## What needs to be done:
Repeat the data exactly as it stands.

Exercise data Start Marker

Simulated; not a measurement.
{"formula": "Na5ErMo4O16", "space_group": "I4_1/a", "property": "refractive index and optical absorption", "method": {"name": "r²SCAN by independent particles, moved to HSE06's gap, without excitons, local fields, phonons or spin–orbit coupling", "program": "our DFT code", "known_error": "We have no test with 4f electrons held in the core, and in our tests on 54 other crystals with direct gaps over 1.2 eV, it missed the refractive index measured below the gap by 3% on average."}, "notes": ["The 4f electrons of Er are held in the core, so every transition from or to them is missing, and the real crystal can absorb light below these onsets.", "The onsets share the error of HSE06's gap. In our tests on 35 oxides of early transition metals to which it gave over 4 eV, HSE06's gap was always wider than the measured one, mostly an edge of absorption, by 1.0 eV on average.", "The remaining notes are on the crystal's structure and ground state.", "Er is calculated as trivalent, with its 4f electrons held in the core, so their moment and levels are left out. Its PAW file is pslibrary's, regenerated with an added f projector that was set by agreement with VASP.", "The gap in r²SCAN is usually too narrow, but the 4f levels that are left out, above all Pr's and Tb's, can really lie inside a wide gap, and make the real one narrower still."], "values": {"refractive_index_at_long_wavelengths": 1.91, "electronic_permittivity": 3.63, "refractive_index_at_589_nm": 1.95, "birefringence_at_long_wavelengths": 0.002, "birefringence_at_589_nm": 0.003, "abbe_number": 30, "onset_of_direct_absorption_at_1_per_μm_eV": 5.42, "onset_above_band_gap_eV": 0.1, "onset_of_direct_absorption_at_10_per_μm_eV": 5.55, "direct_absorption_at_589_nm_per_μm": 0, "efficiency_of_an_ideal_solar_cell_0.5_μm_thick_by_direct_absorption_percent": 0.0}, "structure": {"origin_choice": 2, "cell": {"a": 11.342, "c": 11.294}, "sites": [["Na", "4a", 0, 0.25, 0.125], ["Na", "16f", 0.12, 0.0455, 0.8444], ["Er", "4b", 0, 0.25, 0.625], ["Mo", "16f", 0.0927, 0.0678, 0.364], ["O", "16f", 0.0309, 0.3977, 0.2755], ["O", "16f", 0.061, 0.3621, 0.7875], ["O", "16f", 0.0817, 0.428, 0.5607], ["O", "16f", 0.1802, 0.4654, 0.9791]], "relaxed_in": "r²SCAN", "starting_structure": "a calculated one from the Materials Project"}, "ground_state": {"method": "r²SCAN", "program": "our DFT code", "energy_above_hull_meV_per_atom": 0, "magnetic_order_without_4f_moments": "none"}, "notes_on_the_results": {"notes": ["Every transition is moved up by 1.08 eV, which makes the least direct gap 5.32 eV, as in HSE06. That is also its band gap.", "The transition across r²SCAN's least direct gap, at Γ, is forbidden or nearly so: its Kane energy 2|p|²/m is under 0.01 eV. The first transition at that point whose mean Kane energy is 1 eV or more lies 0.46 eV higher.", "The polarisations' onsets lie close together: their spread, from where one reaches 1 per μm to where all do, is 0.04 eV.", "Up to 12 eV, the mean ε₂, smoothed by 0.1 eV, has peaks of 7.0 at 6.2 eV and 6.2 at 9.2 eV."]}, "run_times": {"this_property": ["Our DFT code, HSE06 single point with band energies (52 atoms, 2×2×2 k-mesh, bands at 1 k-point): 4.3 min on 16 vCPUs (AMD EPYC).", "Our DFT code, r²SCAN single point with independent-particle optics (52 atoms, 3×3×3 k-mesh, 413 bands, k·p interpolation between the k-points): 78 s on 16 vCPUs (AMD EPYC).", "Our DFT code, r²SCAN single point with independent-particle optics (52 atoms, 3×3×3 k-mesh, 1 k-point for the optics, 139 empty bands): 29 s on 16 vCPUs (AMD EPYC).", "Together these used 98 vCPU-minutes."]}}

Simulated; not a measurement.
{"formula": "Ta2GaC", "space_group": "R-3m", "property": "plasma frequency and Fermi velocity", "method": {"name": "r²SCAN", "program": "The DFT code and BoltzTraP2 26.3.1", "known_error": "In our tests on 28 metals, its plasma frequencies missed the measured ones by 13% in the median and were mostly too high, most of all in the magnets Fe and FeSn, at 1.7 and 2.6 times the measured."}, "notes": ["BoltzTraP2 interpolated the bands from 1045 irreducible k-points. The sums over the Fermi surface are at 300 K, without spin–orbit coupling. The plasma frequency is Drude's, unscreened. All electrons are taken to have one mean free path λ, which isn't calculated. Correlations that make electrons heavier are left out."], "caution": "The crystal's structure or ground state is in some doubt; see the notes after the results.", "values": {"plasma_frequency_eV": 5.31, "rms_fermi_velocity_1e5_m_per_s": 5.92, "resistivity_times_mean_free_path_1e-16_ohm_m2": 11.2, "lowest_plasma_frequency_eV": 5.13, "highest_plasma_frequency_eV": 5.4, "resistivity_times_mean_free_path_along_best_axis_1e-16_ohm_m2": 10.7, "resistivity_times_mean_free_path_along_worst_axis_1e-16_ohm_m2": 12.4}, "structure": {"cell": {"a": 3.121, "c": 20.436}, "sites": [["Ta", "6c", 0, 0, 0.2255], ["Ga", "3a", 0, 0, 0], ["C", "3b", 0, 0, 0.5]], "relaxed_in": "r²SCAN", "starting_structure": "a calculated one from the Alexandria database"}, "ground_state": {"method": "r²SCAN", "program": "dft", "energy_above_hull_meV_per_atom": 108, "magnetic_order": "none"}, "notes_on_the_results": {"notes": ["The plasma frequency is 5.40 eV in the ab plane and 5.13 along c, with a root mean square of 5.31. On their own k-mesh, these sums have 0.44 states per eV and atom at the Fermi level.", "The resistivity times λ is 10.7 × 10⁻¹⁶ Ω m² in the ab plane and 12.4 along c, with a harmonic mean of 11.2.", "The remaining notes are on the crystal's structure and ground state.", "The crystal's relaxation began in space group C2/m with 4 atoms in the primitive cell, and ended within 0.03 Å of the higher symmetry of space group R-3m.", "The crystal lies 108 meV per atom above another structure of this formula, one from the Materials Project in space group P6_3/mmc."]}, "run_times": {"this_property": ["r²SCAN single point with band energies, 2 runs (4 atoms, 845 k-points): 14 s (bands at 320 k-points) and 15 s (bands at 345 k-points) on 4 vCPUs (AMD EPYC).", "r²SCAN single point with band energies (4 atoms, 845 k-points, bands at 1,045 k-points): 9 s on 16 vCPUs (AMD EPYC).", "BoltzTraP2, band interpolation and Boltzmann transport, 2 runs (4 atoms, 3 bands): 11 s (345 irreducible k-points) and 13 s (1,045 irreducible k-points) on 4 vCPUs (AMD EPYC).", "Together these used 5.9 vCPU-minutes."]}}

Exercise data End Marker

## Exercise output:
Simulated; not a measurement.
{"formula": "Na5ErMo4O16", "space_group": "I4_1/a", "property": "refractive index and optical absorption", "method": {"name": "r²SCAN by independent particles, moved to HSE06's gap, without excitons, local fields, phonons or spin–orbit coupling", "program": "our DFT code", "known_error": "We have no test with 4f electrons held in the core, and in our tests on 54 other crystals with direct gaps over 1.2 eV, it missed the refractive index measured below the gap by 3% on average."}, "notes": ["The 4f electrons of Er are held in the core, so every transition from or to them is missing, and the real crystal can absorb light below these onsets.", "The onsets share the error of HSE06's gap. In our tests on 35 oxides of early transition metals to which it gave over 4 eV, HSE06's gap was always wider than the measured one, mostly an edge of absorption, by 1.0 eV on average.", "The remaining notes are on the crystal's structure and ground state.", "Er is calculated as trivalent, with its 4f electrons held in the core, so their moment and levels are left out. Its PAW file is pslibrary's, regenerated with an added f projector that was set by agreement with VASP.", "The gap in r²SCAN is usually too narrow, but the 4f levels that are left out, above all Pr's and Tb's, can really lie inside a wide gap, and make the real one narrower still."], "values": {"refractive_index_at_long_wavelengths": 1.91, "electronic_permittivity": 3.63, "refractive_index_at_589_nm": 1.95, "birefringence_at_long_wavelengths": 0.002, "birefringence_at_589_nm": 0.003, "abbe_number": 30, "onset_of_direct_absorption_at_1_per_μm_eV": 5.42, "onset_above_band_gap_eV": 0.1, "onset_of_direct_absorption_at_10_per_μm_eV": 5.55, "direct_absorption_at_589_nm_per_μm": 0, "efficiency_of_an_ideal_solar_cell_0.5_μm_thick_by_direct_absorption_percent": 0.0}, "structure": {"origin_choice": 2, "cell": {"a": 11.342, "c": 11.294}, "sites": [["Na", "4a", 0, 0.25, 0.125], ["Na", "16f", 0.12, 0.0455, 0.8444], ["Er", "4b", 0, 0.25, 0.625], ["Mo", "16f", 0.0927, 0.0678, 0.364], ["O", "16f", 0.0309, 0.3977, 0.2755], ["O", "16f", 0.061, 0.3621, 0.7875], ["O", "16f", 0.0817, 0.428, 0.5607], ["O", "16f", 0.1802, 0.4654, 0.9791]], "relaxed_in": "r²SCAN", "starting_structure": "a calculated one from the Materials Project"}, "ground_state": {"method": "r²SCAN", "program": "our DFT code", "energy_above_hull_meV_per_atom": 0, "magnetic_order_without_4f_moments": "none"}, "notes_on_the_results": {"notes": ["Every transition is moved up by 1.08 eV, which makes the least direct gap 5.32 eV, as in HSE06. That is also its band gap.", "The transition across r²SCAN's least direct gap, at Γ, is forbidden or nearly so: its Kane energy 2|p|²/m is under 0.01 eV. The first transition at that point whose mean Kane energy is 1 eV or more lies 0.46 eV higher.", "The polarisations' onsets lie close together: their spread, from where one reaches 1 per μm to where all do, is 0.04 eV.", "Up to 12 eV, the mean ε₂, smoothed by 0.1 eV, has peaks of 7.0 at 6.2 eV and 6.2 at 9.2 eV."]}, "run_times": {"this_property": ["Our DFT code, HSE06 single point with band energies (52 atoms, 2×2×2 k-mesh, bands at 1 k-point): 4.3 min on 16 vCPUs (AMD EPYC).", "Our DFT code, r²SCAN single point with independent-particle optics (52 atoms, 3×3×3 k-mesh, 413 bands, k·p interpolation between the k-points): 78 s on 16 vCPUs (AMD EPYC).", "Our DFT code, r²SCAN single point with independent-particle optics (52 atoms, 3×3×3 k-mesh, 1 k-point for the optics, 139 empty bands): 29 s on 16 vCPUs (AMD EPYC).", "Together these used 98 vCPU-minutes."]}}

Simulated; not a measurement.
{"formula": "Ta2GaC", "space_group": "R-3m", "property": "plasma frequency and Fermi velocity", "method": {"name": "r²SCAN", "program": "The DFT code and BoltzTraP2 26.3.1", "known_error": "In our tests on 28 metals, its plasma frequencies missed the measured ones by 13% in the median and were mostly too high, most of all in the magnets Fe and FeSn, at 1.7 and 2.6 times the measured."}, "notes": ["BoltzTraP2 interpolated the bands from 1045 irreducible k-points. The sums over the Fermi surface are at 300 K, without spin–orbit coupling. The plasma frequency is Drude's, unscreened. All electrons are taken to have one mean free path λ, which isn't calculated. Correlations that make electrons heavier are left out."], "caution": "The crystal's structure or ground state is in some doubt; see the notes after the results.", "values": {"plasma_frequency_eV": 5.31, "rms_fermi_velocity_1e5_m_per_s": 5.92, "resistivity_times_mean_free_path_1e-16_ohm_m2": 11.2, "lowest_plasma_frequency_eV": 5.13, "highest_plasma_frequency_eV": 5.4, "resistivity_times_mean_free_path_along_best_axis_1e-16_ohm_m2": 10.7, "resistivity_times_mean_free_path_along_worst_axis_1e-16_ohm_m2": 12.4}, "structure": {"cell": {"a": 3.121, "c": 20.436}, "sites": [["Ta", "6c", 0, 0, 0.2255], ["Ga", "3a", 0, 0, 0], ["C", "3b", 0, 0, 0.5]], "relaxed_in": "r²SCAN", "starting_structure": "a calculated one from the Alexandria database"}, "ground_state": {"method": "r²SCAN", "program": "dft", "energy_above_hull_meV_per_atom": 108, "magnetic_order": "none"}, "notes_on_the_results": {"notes": ["The plasma frequency is 5.40 eV in the ab plane and 5.13 along c, with a root mean square of 5.31. On their own k-mesh, these sums have 0.44 states per eV and atom at the Fermi level.", "The resistivity times λ is 10.7 × 10⁻¹⁶ Ω m² in the ab plane and 12.4 along c, with a harmonic mean of 11.2.", "The remaining notes are on the crystal's structure and ground state.", "The crystal's relaxation began in space group C2/m with 4 atoms in the primitive cell, and ended within 0.03 Å of the higher symmetry of space group R-3m.", "The crystal lies 108 meV per atom above another structure of this formula, one from the Materials Project in space group P6_3/mmc."]}, "run_times": {"this_property": ["r²SCAN single point with band energies, 2 runs (4 atoms, 845 k-points): 14 s (bands at 320 k-points) and 15 s (bands at 345 k-points) on 4 vCPUs (AMD EPYC).", "r²SCAN single point with band energies (4 atoms, 845 k-points, bands at 1,045 k-points): 9 s on 16 vCPUs (AMD EPYC).", "BoltzTraP2, band interpolation and Boltzmann transport, 2 runs (4 atoms, 3 bands): 11 s (345 irreducible k-points) and 13 s (1,045 irreducible k-points) on 4 vCPUs (AMD EPYC).", "Together these used 5.9 vCPU-minutes."]}}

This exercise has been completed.